Agnolo Monosini (Pratovecchio 1568 – Florence 1626) was an Italian scholar and cleric of the 16th and 17th centuries, who played a key role in the development of the Italian language two hundred years prior to the risorgimento.[1]

He was a native of Pratovecchio and studied with the Accademia della Crusca in Florence, where he contributed to its first Vocabolario della lingua italiana, published in 1623, in particular adding an index of Greek words.

A passion for words

Monosini had one craze which consumed all his intellectual energies: that of proving the Greek origins of the Florentine idiom, which would one day develop into modern Italian. He was reacting to French writers of the period who took great pains to relate their own language directly with Ancient Greek, bypassing the inheritance of Latin and Italian and Alpine Humanism.

The relationships that Monosini develops between Greek and his contemporary vernacular rather suffer from his unconditional enthusiasm, with the result that the associations proposed are often cumbersome and sometimes quite bizarre.

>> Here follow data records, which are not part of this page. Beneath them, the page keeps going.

Relaxed structures: I4/mmm ZrH2(101) on Im-3m W(100)

12 cells of ZrH2(101) on 12 of W(100), with [11-1] along [03-1]; the film is strained by +0.6% and −0.1% in the plane and −0.1% along its normal. The learned potential PET-MAD placed the film on the substrate, for up to three pairs of terminations. DFT then relaxed up to 6 Å on each side of the interface, with the rest of the substrate held and the rest of the film rigid, and the same atoms of each slab alone.

The interface (96 H, 96 W and 48 Zr atoms), relaxed in r2SCAN+rVV10:
240
Lattice="3.1589 9.4765 0 -12.6354 0 0 0 0 35.84" pbc="T T F"
W -11.05 1.579 6.773
W -7.891 1.579 6.773
W -4.732 1.579 6.773
W -1.573 1.579 6.773
W -11.05 4.738 6.773
W -7.891 4.738 6.773
W -4.732 4.738 6.773
W -1.573 4.738 6.773
W -7.891 7.897 6.773
W -4.732 7.897 6.773
W -1.573 7.897 6.773
W 1.586 7.897 6.773
W -12.633 0.001 8.168
W -9.474 0.001 8.168
W -6.315 0.001 8.168
W -3.156 0.001 8.168
W -9.474 3.159 8.168
W -6.315 3.159 8.168
W -3.156 3.159 8.168
W 0.002 3.159 8.168
W -9.474 6.318 8.168
W -6.315 6.318 8.168
W -3.156 6.318 8.168
W 0.002 6.318 8.168
W -11.056 1.579 9.819
W -7.897 1.579 9.819
W -4.738 1.579 9.819
W -1.579 1.579 9.819
W -7.897 4.738 9.819
W -4.738 4.738 9.819
W -1.579 4.738 9.819
W 1.58 4.738 9.819
W -7.897 7.897 9.819
W -4.738 7.897 9.819
W -1.579 7.897 9.819
W 1.58 7.897 9.819
W -9.477 0 11.362
W -6.318 0 11.362
W -3.159 0 11.362
W 0 0 11.362
W -9.476 3.159 11.362
W -6.318 3.159 11.362
W -3.159 3.159 11.362
W 0 3.159 11.362
W -9.476 6.318 11.362
W -6.318 6.318 11.362
W -3.159 6.318 11.362
W 0 6.318 11.362
W -11.049 1.577 12.964
W -7.887 1.575 12.963
W -4.725 1.58 12.966
W -1.566 1.583 12.965
W -7.911 4.736 12.963
W -4.745 4.739 12.96
W -1.582 4.746 12.959
W 1.571 4.744 12.965
W -7.901 7.892 12.961
W -4.735 7.895 12.955
W -1.574 7.901 12.964
W 1.581 7.901 12.969
W -6.295 0.002 14.507
W -3.138 0.01 14.524
W -9.479 3.155 14.517
W -6.319 3.158 14.506
W -3.148 3.169 14.509
W 0.006 3.168 14.509
W -9.489 6.317 14.525
W -6.33 6.311 14.496
W -3.16 6.326 14.511
W -0.001 6.336 14.53
W -9.468 9.471 14.525
W -6.305 9.466 14.503
W -11.004 1.548 16.116
W -7.834 1.562 16.122
W -4.672 1.588 16.138
W -1.523 1.586 16.136
W -7.96 4.709 16.131
W -4.781 4.718 16.111
W -1.612 4.776 16.124
W 1.541 4.771 16.127
W -7.916 7.874 16.131
W -4.729 7.875 16.1
W -1.558 7.919 16.146
W 1.583 7.923 16.171
W -6.362 6.262 17.541
W -6.292 3.111 17.63
W -3.097 3.2 17.626
W 0.014 3.207 17.602
W -3.228 6.313 17.617
W -6.24 9.423 17.576
W -3.104 9.47 17.605
W -12.55 0.053 17.694
W -3.099 0.078 17.665
W -9.496 3.074 17.663
W -9.565 6.307 17.657
W -0.078 6.341 17.703
H -11.096 2.989 18.693
H -6.857 5.897 19.22
H -3.876 5.973 19.294
H -6.421 8.907 19.301
H -9.073 2.624 19.437
H -5.807 2.768 19.379
H -2.53 2.964 19.352
H -3.334 9.124 19.368
H -12.402 0.128 19.531
Zr -8.274 4.566 19.524
H -0.445 6.145 19.505
H -9.637 6.355 19.485
H -0.048 9.39 19.465
Zr 1.644 8.075 19.587
Zr -7.845 7.586 19.665
Zr -1.609 8.05 19.709
Zr -10.513 1.19 19.769
Zr -7.34 1.462 19.816
Zr -5.335 4.73 19.832
Zr 1.126 4.7 19.765
Zr -2.202 4.922 19.826
Zr -4.765 7.787 19.77
Zr -4.1 1.752 19.872
Zr -0.871 1.933 19.859
H -8.638 0.15 20.66
H -5.455 0.515 20.674
H -11.518 2.707 20.679
H -7.362 3.259 20.731
H -3.857 3.705 20.699
H -0.602 4.056 20.662
H -6.156 6.575 20.666
H -2.997 6.936 20.672
H 0.079 7.745 20.75
H -2.383 1.105 20.787
H -9.811 4.826 20.77
H -9.384 8.104 20.771
H -10.655 0.457 21.829
H 0.76 5.721 21.826
H -8.383 6.751 21.839
H -5.988 4.423 21.924
H 1.687 8.917 21.922
H -7.2 1.252 21.965
H -3.853 1.878 22.022
H -0.483 2.529 22.017
H -2.621 5.042 21.966
H -4.969 7.611 21.951
H -1.656 8.208 21.953
H -9.537 3.492 22.173
Zr -8.729 0 22.621
Zr -11.139 2.281 22.648
Zr -9.948 5.379 22.625
Zr -6.529 6.305 22.586
Zr -3.121 6.945 22.649
Zr -9.007 8.584 22.591
Zr -5.332 0.608 22.669
Zr -1.952 1.283 22.713
Zr -7.607 3.14 22.669
Zr -4.166 3.803 22.69
Zr -0.758 4.469 22.679
Zr 0.246 7.607 22.669
H -3.454 0.069 23.374
H 0.017 0.972 23.398
H -9.161 1.862 23.389
H -5.709 2.581 23.375
H -2.294 3.275 23.393
H 1.161 4.171 23.4
H -8.031 5.038 23.363
H -4.65 5.741 23.377
H -1.253 6.409 23.378
H 2.186 7.282 23.366
H -7.058 8.181 23.352
H -3.678 8.869 23.366
H -8.73 0.018 24.77
H -5.308 0.808 24.77
H -1.885 1.598 24.77
H -11.099 2.388 24.77
H -7.677 3.177 24.77
H -4.255 3.967 24.77
H -0.832 4.757 24.77
H -10.046 5.546 24.77
H -6.624 6.336 24.77
H -3.202 7.126 24.77
H 0.22 7.915 24.77
H -8.993 8.705 24.77
Zr -3.398 0.347 25.446
Zr 0.024 1.137 25.446
Zr -9.189 1.926 25.446
Zr -5.767 2.716 25.446
Zr -2.345 3.506 25.446
Zr 1.077 4.296 25.446
Zr -8.136 5.085 25.446
Zr -4.714 5.875 25.446
Zr -1.292 6.665 25.446
Zr 2.13 7.454 25.446
Zr -7.083 8.244 25.446
Zr -3.661 9.034 25.446
H -10.701 0.683 26.2
H -7.279 1.473 26.2
H -3.857 2.263 26.2
H -0.435 3.053 26.2
H -9.648 3.842 26.2
H -6.226 4.632 26.2
H -2.804 5.422 26.2
H 0.618 6.212 26.2
H -8.595 7.001 26.2
H -5.173 7.791 26.2
H -1.751 8.581 26.2
H 1.671 9.37 26.2
H -3.447 0.573 27.574
H -0.025 1.363 27.574
H -9.239 2.152 27.574
H -5.817 2.942 27.574
H -2.395 3.732 27.574
H 1.028 4.522 27.574
H -8.186 5.311 27.574
H -4.764 6.101 27.574
H -1.342 6.891 27.574
H 2.08 7.681 27.574
H -7.133 8.47 27.574
H -3.711 9.26 27.574
Zr -1.538 0.126 28.229
Zr -10.752 0.916 28.229
Zr -7.329 1.705 28.229
Zr -3.907 2.495 28.229
Zr -0.485 3.285 28.229
Zr -9.698 4.075 28.229
Zr -6.276 4.864 28.229
Zr -2.854 5.654 28.229
Zr 0.568 6.444 28.229
Zr -8.646 7.233 28.229
Zr -5.223 8.023 28.229
Zr -1.801 8.813 28.229
H -8.83 0.419 29.081
H -5.408 1.209 29.081
H -1.986 1.999 29.081
H -11.199 2.789 29.081
H -7.777 3.578 29.081
H -4.355 4.368 29.081
H -0.933 5.158 29.081
H -10.146 5.947 29.081
H -6.724 6.737 29.081
H -3.302 7.527 29.081
H 0.12 8.316 29.081
H -9.093 9.106 29.081

The strained slab of I4/mmm ZrH2(101) alone (96 H and 48 Zr atoms), relaxed in r2SCAN+rVV10:
144
Lattice="3.1589 9.4765 0 -12.6354 0 0 0 0 23.04" pbc="T T F"
H -12.328 0.362 6.567
H -8.906 1.152 6.567
H -5.484 1.941 6.567
H -2.062 2.731 6.567
H -11.275 3.521 6.567
H -7.853 4.311 6.567
H -4.431 5.1 6.567
H -1.009 5.89 6.567
H -10.222 6.68 6.567
H -6.8 7.47 6.567
H -3.378 8.259 6.567
H 0.044 9.049 6.567
Zr -6.985 0.647 7.424
Zr -3.562 1.436 7.424
Zr -0.14 2.226 7.424
Zr -9.354 3.016 7.424
Zr -5.932 3.805 7.425
Zr -2.509 4.595 7.424
Zr 0.913 5.385 7.424
Zr -8.301 6.175 7.424
Zr -4.879 6.965 7.424
Zr -1.457 7.754 7.424
Zr 1.966 8.544 7.424
Zr -7.248 9.334 7.424
H -5.08 0.206 8.039
H -1.658 0.996 8.039
H -10.872 1.786 8.039
H -7.45 2.575 8.039
H -4.027 3.365 8.039
H -0.605 4.155 8.039
H -9.819 4.945 8.039
H -6.396 5.734 8.039
H -2.974 6.524 8.039
H 0.448 7.314 8.039
H -8.766 8.103 8.039
H -5.344 8.893 8.039
H -10.502 0.142 9.425
H -7.08 0.932 9.425
H -3.657 1.722 9.425
H -0.235 2.511 9.425
H -9.449 3.301 9.425
H -6.027 4.091 9.425
H -2.604 4.881 9.425
H 0.818 5.67 9.425
H -8.396 6.46 9.425
H -4.974 7.25 9.425
H -1.552 8.04 9.425
H 1.871 8.829 9.425
Zr -5.181 0.503 10.15
Zr -1.758 1.293 10.15
Zr -10.972 2.083 10.15
Zr -7.55 2.872 10.15
Zr -4.128 3.662 10.15
Zr -0.705 4.452 10.15
Zr -9.919 5.241 10.15
Zr -6.497 6.031 10.15
Zr -3.075 6.821 10.15
Zr 0.347 7.611 10.15
Zr -8.866 8.4 10.15
Zr -5.444 9.19 10.15
H -3.274 0.054 10.833
H 0.149 0.844 10.833
H -9.065 1.634 10.833
H -5.643 2.424 10.833
H -2.221 3.213 10.833
H 1.202 4.003 10.833
H -8.012 4.793 10.833
H -4.59 5.582 10.833
H -1.168 6.372 10.833
H 2.254 7.162 10.833
H -6.959 7.952 10.833
H -3.537 8.741 10.833
H -5.272 0.782 12.204
H -1.85 1.572 12.204
H -11.063 2.362 12.204
H -7.641 3.152 12.204
H -4.219 3.941 12.204
H -0.797 4.731 12.204
H -10.01 5.521 12.204
H -6.588 6.31 12.204
H -3.166 7.1 12.204
H 0.256 7.89 12.204
H -8.957 8.68 12.204
H -5.535 9.469 12.204
Zr -3.362 0.321 12.88
Zr 0.06 1.111 12.88
Zr -9.153 1.901 12.88
Zr -5.731 2.69 12.88
Zr -2.309 3.48 12.88
Zr 1.113 4.27 12.88
Zr -8.101 5.06 12.88
Zr -4.678 5.849 12.88
Zr -1.256 6.639 12.88
Zr 2.166 7.429 12.88
Zr -7.048 8.218 12.88
Zr -3.625 9.008 12.88
H -10.665 0.658 13.634
H -7.243 1.448 13.634
H -3.821 2.237 13.634
H -0.399 3.027 13.634
H -9.612 3.817 13.634
H -6.19 4.606 13.634
H -2.768 5.396 13.634
H 0.654 6.186 13.634
H -8.559 6.976 13.634
H -5.137 7.765 13.634
H -1.715 8.555 13.634
H 1.707 9.345 13.634
H -3.412 0.547 15.008
H 0.01 1.337 15.008
H -9.203 2.127 15.008
H -5.781 2.917 15.008
H -2.359 3.706 15.008
H 1.063 4.496 15.008
H -8.15 5.286 15.008
H -4.728 6.075 15.008
H -1.306 6.865 15.008
H 2.116 7.655 15.008
H -7.097 8.444 15.008
H -3.675 9.234 15.008
Zr -1.502 0.1 15.663
Zr -10.716 0.89 15.663
Zr -7.294 1.68 15.663
Zr -3.872 2.469 15.663
Zr -0.449 3.259 15.663
Zr -9.663 4.049 15.663
Zr -6.241 4.839 15.663
Zr -2.819 5.628 15.663
Zr 0.603 6.418 15.663
Zr -8.61 7.208 15.663
Zr -5.188 7.997 15.663
Zr -1.766 8.787 15.663
H -8.794 0.394 16.515
H -5.372 1.183 16.515
H -1.95 1.973 16.515
H -11.164 2.763 16.515
H -7.742 3.553 16.515
H -4.319 4.342 16.515
H -0.897 5.132 16.515
H -10.111 5.922 16.515
H -6.689 6.711 16.515
H -3.266 7.501 16.515
H 0.156 8.291 16.515
H -9.058 9.081 16.515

Front page of Floris Italicae Lingue Libri Novem presented by Prof. Claudio Marazzini at the inauguration of the reprinted volume by VECCHIARELLI EDITORE S.r.l. in April 2011

Floris Italicae

In his key work, Floris Italicae lingue libri novem (The Flower of Italian Language in a new book) published in 1604, he collected many vernacular Italian proverbs and idioms, and compared and contrasted them with Greek and Latin.

Floris Italicae particularly concentrated on proverbs and language from Tuscany and the high Maremma, and thus included many aspects of the ‘vulgar’ vernacular language which were to become part of the official Italian language at the time of the Risorgimento.

Floris Italicae was re-published[2] in 2011, with a companion volume of etymology and proverbs from the period.